Monday, March 28, 2011

Surprises, pleasant

One of the books I've enjoyed most this year* is Jamie Iredell's The Book of Freaks. I knew of Iredell from his first book, Prose. Poems. A Novel, which Andrew Wessels, in the review he wrote for me for the Quarterly Conversation, praised as "A singular, American story. A singular, American poem." The title alone--bet-hedging as all get-out--would seem to make that book worth opening, but ultimately I didn't think Prose. Poems. A Novel. was for me, for reasons Andrew noted:
Friends, alcohol, and locations are all described and interacted with but fade in and out without leaving a mark on the narrator. He is not upset that the Summit Saloon closes. That’s just the way it is. He is not upset that he has only felt a part of something a few times in his life. That’s just the way it is. The poems are not an attempt to create meaning, which would just be a lie. They are recognitions of the reality of the narrator’s life and situation. And the reality of being American is movement and change.
It would actually be hard to more perfectly describe the opposite of my experience: I've lived in the same house for more than a decade, with my wife, while working for the same employer the whole time.

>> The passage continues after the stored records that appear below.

Simulation summary

At the PBEsol+SOC level, Ni4BaO8 [R-3m] shows a net magnetization of 0.2 Bohr magnetons per atom.

At the DFT-PBEsol level, Zr4Ir4FeCoNi2Al4 [I-42m] (+1.5% biaxial strain in the (001) plane) shows a net magnetization of 0.1 Bohr magnetons per atom.

According to MS1, Fe7Co [Fm-3m] (remark: doubtful: the cells may be in different spin or electronic states, so their differences needn't come from the stated change) has a net magnetization of 0.2 Bohr magnetons per atom.

At the HISS level, C4H14I2CoN2O6 [P21/c] shows a net magnetization of 0.1 Bohr magnetons per atom.

According to PBEsol+D3(BJ), Cu4U2Sb5 [I4/mmm] has a net magnetization of 0.3 Bohr magnetons per atom.

According to DFT-PBEsol, TaV2MoO6 [R3] (remark: doubtful: the cells may differ in a second way, such as a distortion that only some of them made, so their differences needn't come from the stated change) has a net magnetization of 0.3 Bohr magnetons per atom.

According to DFT (r2SCAN), CoGeO3 [Cmcm] (remark: not the ground state) has a net magnetization of 0.6 Bohr magnetons per atom.

At the DFT-PBEsol level, AgCr2S4 [Fd-3m] (noncollinear tetrahedral spin configuration) shows a net magnetization of 0.0 Bohr magnetons per atom.

According to N12, FeCoRuGe [P3m1] (P3m1 order with 33% unlike pairs) has a net magnetization of 1.1 Bohr magnetons per atom. In the lab, FeCoRuGe (F-43m) shows a saturation moment per atom of 1.25 μB (5 K, isothermal magnetisation).

At the hybrid DFT (HSE06) level, MnLiSbO [Pmma] shows a net magnetization of 0.0 Bohr magnetons per atom.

Change and drama (to say nothing of drugs) are not for me.

Andrew's appreciation of that book, however, was enough to make me open The Book of Freaks, and I'm so glad I did. I've drawn on the book over in my Tumblr annex in recent days, and as I've done so, I've found that the hard part isn't finding bits to quote-it's keeping myself from quoting the whole book. Arranged alphabetically, like a dictionary or handbook, The Book of Freaks reminds me of nothing so much as a cracked, contemporary Pillow Book of Sei Shonagon--only, one written by a Sei Shonagon who, rather than being a bit petty and superficial (yet brilliant) is instead cranky, crazy, and ironic, and who almost certainly counts himself as one of the freaks of his title.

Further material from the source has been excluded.